[TASK TO COMPLETE] In the forum thread about Ben Carson and West Point, what grade average does virtually everyone in ROTC who gets talked to about West Point have?

[EXTRACTED TEXT]
══════

Ben Carson and the 3rd rail

Turtle

Administrator
Staff member
Retired Expediter
I've heard comments that since Ben Carson was active in the ROTC program and that he excelled in it, along with getting explemplary grades in school, as well as being a minority, that he would have been slam dunk to get a 'scholarship' to W.P.
It is impossible to attend West Point without doing so on a government scholarship. Getting a scholarship to West Point is not like getting a scholarship to Stanford. Getting a scholarship to Stanford is a big fat hairy deal, getting a scholarship to West Point is routine for anyone who attends.

It would have behooved Westmoreland and his brass to heavily recruit a young Ben Carson to go there. It's very plausible they would have made assurances to him that he is ' as good as in'. In fact, it would have been derelict for them not to make the effort during that time period to such a exceptional candidate.
I didn't think anyone is questioning that he was talked to about attending West Point, or even told straight up that if he wanted to go there that he would be able to without any problems. Virtually everyone in ROTC with a B average or better gets talked to about West Point. What people are questioning is, "Hey, if you want to attend West Point, I can offer you a full ride scholarship so that it won't cost you anything to go there."
 

muttly

Veteran Expediter
Retired Expediter
I do wonder if those (no one in particular) who are so vigorously defending Carson, excusing everything, would be so vigorous in defending and excusing Obama or Hilary for the same kinds of misremembered details.

══════

[RECORDED INFORMATION]
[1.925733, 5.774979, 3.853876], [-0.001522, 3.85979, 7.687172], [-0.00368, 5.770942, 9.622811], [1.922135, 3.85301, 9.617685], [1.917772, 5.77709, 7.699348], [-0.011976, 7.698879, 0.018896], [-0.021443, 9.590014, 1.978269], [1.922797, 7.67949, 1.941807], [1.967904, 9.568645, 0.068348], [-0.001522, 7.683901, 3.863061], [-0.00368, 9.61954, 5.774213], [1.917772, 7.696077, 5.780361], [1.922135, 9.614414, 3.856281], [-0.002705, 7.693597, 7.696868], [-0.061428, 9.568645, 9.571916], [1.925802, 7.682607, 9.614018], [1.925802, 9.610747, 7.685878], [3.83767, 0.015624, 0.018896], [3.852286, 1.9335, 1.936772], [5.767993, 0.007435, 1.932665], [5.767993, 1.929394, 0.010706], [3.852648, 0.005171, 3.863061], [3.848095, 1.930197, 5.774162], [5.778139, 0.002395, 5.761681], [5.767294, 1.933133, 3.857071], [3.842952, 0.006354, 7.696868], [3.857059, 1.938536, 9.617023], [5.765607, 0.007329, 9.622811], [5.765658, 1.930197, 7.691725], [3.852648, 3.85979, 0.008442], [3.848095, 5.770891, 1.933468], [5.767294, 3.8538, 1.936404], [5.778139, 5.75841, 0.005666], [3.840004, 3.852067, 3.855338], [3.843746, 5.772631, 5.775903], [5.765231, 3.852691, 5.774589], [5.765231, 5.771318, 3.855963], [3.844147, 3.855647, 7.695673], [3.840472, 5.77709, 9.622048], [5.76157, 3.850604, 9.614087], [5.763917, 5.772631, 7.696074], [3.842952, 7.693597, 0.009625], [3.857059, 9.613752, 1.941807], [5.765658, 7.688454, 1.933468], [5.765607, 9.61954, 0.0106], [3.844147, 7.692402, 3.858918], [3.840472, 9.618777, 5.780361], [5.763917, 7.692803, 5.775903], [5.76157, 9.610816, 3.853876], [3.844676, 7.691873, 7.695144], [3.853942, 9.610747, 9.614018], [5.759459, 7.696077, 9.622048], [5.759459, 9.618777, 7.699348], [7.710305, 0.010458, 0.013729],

══════

[ANSWER TO THIS TASK] A B average or better.